My mother was a young girl during the first world war. Her sister was eleven years older than her and she had to work in a rubber factory making tires to support the family. My mother never forgot how her beautiful sister came home smelling of rubber every day. She remembered food stamps and how it hurt her mother’s pride having to use them to purchase food to keep the family fed. During the second world war, my mother and father got engaged before dad went overseas. He didn’t want to get married in case he was killed and left my mother a widow, but he wanted her to know that he would do everything possible to come back to her. They wrote letters to each other every week for four years.
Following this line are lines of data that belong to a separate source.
TiCl (space group P-3m1) | ML-r2SCAN+rVV10 | interband imaginary permittivity ε″ at 1.5 eV: 9.7
RuCu2Pd2 (space group C2/m, no. 12) | ML-r²SCAN | interband imaginary permittivity ε″ at 1.5 eV: 43.7
SnCu2Y2 (space group P4/mbm, no. 127) | ML-r²SCAN | interband imaginary permittivity ε″ at 1.5 eV: 22.1
Sc4CrIn3 (space group P4/mmm) | ML-r²SCAN | interband imaginary permittivity ε″ at 1.5 eV: 20.8
Ho2Si2Ni3Ru (space group P3c1, no. 158) | ML-r²SCAN | interband imaginary permittivity ε″ at 1.5 eV: 23.7
Pd3Si2S2 (space group I213) | ML-r²SCAN | interband imaginary permittivity ε″ at 1.5 eV: 18.8
Rh4Ru2Hf2La (space group Pc, no. 7) | ML-r²SCAN | interband imaginary permittivity ε″ at 1.5 eV: 35.6
La6GeSb2 (space group Amm2, no. 38) | ML-r2SCAN+rVV10 | interband imaginary permittivity ε″ at 1.5 eV: 20.1
Rh2Ca3Ge7 (space group Cmmm, no. 65) | ML-r²SCAN | interband imaginary permittivity ε″ at 1.5 eV: 21.6
CuMn2Sr2 (space group Immm, no. 71) | ML-r²SCAN | interband imaginary permittivity ε″ at 1.5 eV: 17.7
InSbPO (space group P4/nmm, no. 129) | ML-r²SCAN | interband imaginary permittivity ε″ at 1.5 eV: 6.12
Pd6Sb2As (space group C2/m, no. 12) | ML-r²SCAN | interband imaginary permittivity ε″ at 1.5 eV: 23.4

Her letters from him had many sections blacked out. All of dad’s letters had to be edited to omit anything that would give away their location or intentions. My mother kept all of those letters and from them, years later, when dad turned eighty, he wrote his memoirs, using the letters to help jog his memory.
Everybody pulled together in a united cause. How different is that from today, where everyone lives for themselves. That sense of being united for a common cause is unheard of. We fend for ourselves. We don’t dare ask for help from anyone. We try to make it on our own. That’s why the transition to our senior years becomes so difficult. We’re used to relying on ourselves and then it comes to the point where we can’t and we need help. So we feel like a burden. But that’s not what God wants for us. God want us to love and care for each other, all throughout our lives.
We know how to give, because Jesus gave His life for us. The soldiers from the World Wars gave their lives for us. It’s one hundred years today since the First World War ended. My mother-in-law was a five year old girl when the war ended, living on a farm outside of Forest and she used to talk about how she remembered hearing the bells ringing in Forest, signalling the end of the war. What a glorious sound that must have been.
So today, as we remember those who have fought for our freedom, we give thanks. We give thanks to those still living and we remember with gratitude those who are gone. Among those is my grandpa, John Townsend, who served in the army in the first world war, and my dad, Jack Townsend, who served in the airforce in the second world war. We also remember today’s young veterans, who continue to fight for the freedom of others in the Middle East, many who gave their lives and many who lost limbs. These realities bring the horror of war closer to home. May we show our gratitude as we remember and may we never forget.